Solo, when is the right time?
Most helicopter students solo as soon after 20 hours of flight experience as possible, and if they weren't flying Robinsons, usually a little sooner. Airplance students commonly solo much sooner than that. What is the rush to solo? Rarely is a student truely ready to solo with so few hours, but flight instructors are usually under a lot of pressure to get students soloed as soon as possible so they can get on to the next one. Is this good for the student? No, it is not; not only is it not good, it is not really safe either, so why risk it? The answer is pressure. It is also common for some students to brag about how early they soloed as if it really means squat, and it doesn't. The only thing it means is that they were at risk earlier than the other guy, and his flight instructor was willing to risk his certificate. It don't mean anything more.
I can't begin to tell you the number of stories I have heard where students scared the crap out of themselves on solo, many never flew again. There are lots of them. What was the point? All it did was damage aviation. So what is the solution?

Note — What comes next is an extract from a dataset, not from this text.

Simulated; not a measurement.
{"formula": "Hf2Zn2Ga", "space_group": "Cmmm", "property": "relaxed structure and formation energy", "method": {"name": "r²SCAN", "program": "dft", "known_error": "On alloys and other crystals with few anions or none in our tests, it missed measured formation enthalpies by 0.05 eV per atom and volumes by 1.5% on average. Its competing phases and elements may have used any of our builds. Put on one zero, their energies agreed within 0.13 meV per atom in nine of ten, but about one magnetic run in fifty ended in another state."}, "notes": ["A learned potential took the relaxation's first steps, and DFT finished it. No distortion of lower symmetry was looked for, except any that an order of spins or orbitals brings, so the crystal may be unstable against one.", "The values with spin–orbit coupling rest on a further run, with no atom moved. All the others leave it out.", "The hull is built from a list of measured and predicted phases of these elements, in the same method. Most of those were relaxed by a learned potential and then loosely by DFT, which in a few left the potential's cell as it was.", "In our tests the cohesive energies of 22 transition metals missed by 0.4 eV per atom on average, and a compound carries its elements' errors in proportion.", "The states at the Fermi level are averaged over about 0.1 eV.", "The formation energy is relative to hcp Hf, hcp Zn and α-Ga.", "Our list of phases has no other structure of this formula, so none was compared."], "values": {"formation_energy_eV_per_atom": -0.344, "energy_above_hull_meV_per_atom": 71, "cohesive_energy_eV_per_atom": 4.05, "band_gap_eV": 0.0, "states_at_fermi_level_per_eV_per_atom": 0.39, "unenhanced_sommerfeld_coefficient_mJ_per_K2_per_mol_of_atoms": 0.91, "density_g_per_cm3": 10.87, "volume_Å3_per_atom": 17.03, "magnetic_order": "none", "formation_energy_with_spin_orbit_eV_per_atom": -0.342, "band_gap_with_spin_orbit_eV": 0.0, "states_at_fermi_level_with_spin_orbit_per_eV_per_atom": 0.39, "dimensions_of_bonding": 3, "is_polar": false, "nearest_neighbours_Å": {"Zn–Zn": 2.47, "Zn–Ga": 2.62, "Hf–Zn": 2.83}, "neighbours": {"Hf": "6 Zn (4 at 2.83 and 2 at 2.86 Å), 4 Ga at 3.02 Å and 3 Hf (1 at 3.05 and 2 at 3.10 Å)", "Zn": "4 Zn (2 at 2.47 and 2 at 3.10 Å), 1 Ga at 2.62 Å and 6 Hf (4 at 2.83 and 2 at 2.86 Å)", "Ga": "2 Zn at 2.62 Å (180° apart), 8 Hf at 3.02 Å and 2 Ga at 3.10 Å [cuboctahedron]"}, "lowest_mixture_of_other_formulas": [{"formula": "HfZn2", "space_group": "Fd-3m", "share_of_atoms": 0.6, "formation_energy_eV_per_atom": -0.288, "structure_is_from": "the Materials Project"}, {"formula": "HfGa", "space_group": "I4_1/amd", "share_of_atoms": 0.4, "formation_energy_eV_per_atom": -0.604, "structure_is_by_analogy": true}], "energy_above_that_mixture_meV_per_atom": 71}, "structure": {"cell": {"a": 4.191, "b": 13.109, "c": 3.099}, "sites": [["Hf", "4i", 0, 0.1165, 0], ["Zn", "4j", 0, 0.2999, 0.5], ["Ga", "2c", 0.5, 0, 0.5]], "relaxed_in": "r²SCAN", "before_relaxation": {"source": "a calculated one from the Alexandria database", "space_group": "Cmmm", "cell": {"a": 4.232, "b": 13.275, "c": 3.102}, "sites": [["Hf", "4i", 0, 0.1153, 0], ["Zn", "4j", 0, 0.3002, 0.5], ["Ga", "2c", 0.5, 0, 0.5]]}}, "notes_on_the_results": {"notes": ["The HfGa in the mixture lies 29 meV per atom below a measured form, which is in space group Pbcm (COD 1522450).", "No lower state came from starting with parallel spins."]}, "run_times": {"relaxation_and_ground_state": ["The learned potential PET-MAD, first guess at the structure, which DFT may not use (5 atoms): 14 s on 4 vCPUs (Intel Xeon).", "r²SCAN single point, 5 runs (5 atoms): from 10 s (384 k-points, light settings) to 19 s (1,080 k-points) on 4 vCPUs (AMD EPYC), summing to 66 s.", "r²SCAN relaxation (5 atoms, 432 k-points, 5 steps): 18 s on 4 vCPUs (AMD EPYC).", "r²SCAN single point with band energies (5 atoms, 576 k-points, bands at 415 k-points): 26 s on 4 vCPUs (AMD EPYC).", "r²SCAN single point with density of states (5 atoms, 256 k-points, 2,048-point k-mesh for the density of states): 20 s on 4 vCPUs (AMD EPYC).", "r²SCAN+SOC single point with density of states (5 atoms, 256 k-points, 2,048-point k-mesh for the density of states): 23 s on 16 vCPUs (AMD EPYC).", "Together these used 16 vCPU-minutes."]}}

Since the average student will need 50 hours of flight time prior to successfully passing the practical test, only 10 of which must be solo, what is the need or purpose of a solo when a student can just minimally deal with it? There is so much that a student will gain if they stay with an instructor longer, and the cost of the instructor is very minimal. I believe that a student will solo with much more confidence and success if they wait until they have at least 30 hours of flight experience. After 30 hours, they will be comfortable, and significantly safer. After the 10 hours of solo, then the instructor can spend another 10 hours with the student honing him/her for the practical test. There is just no sense, and nothing to be gained in a student who soloes early and/or flies excessive hours solo. The student will learn much more if they spend more time with an instructor. END.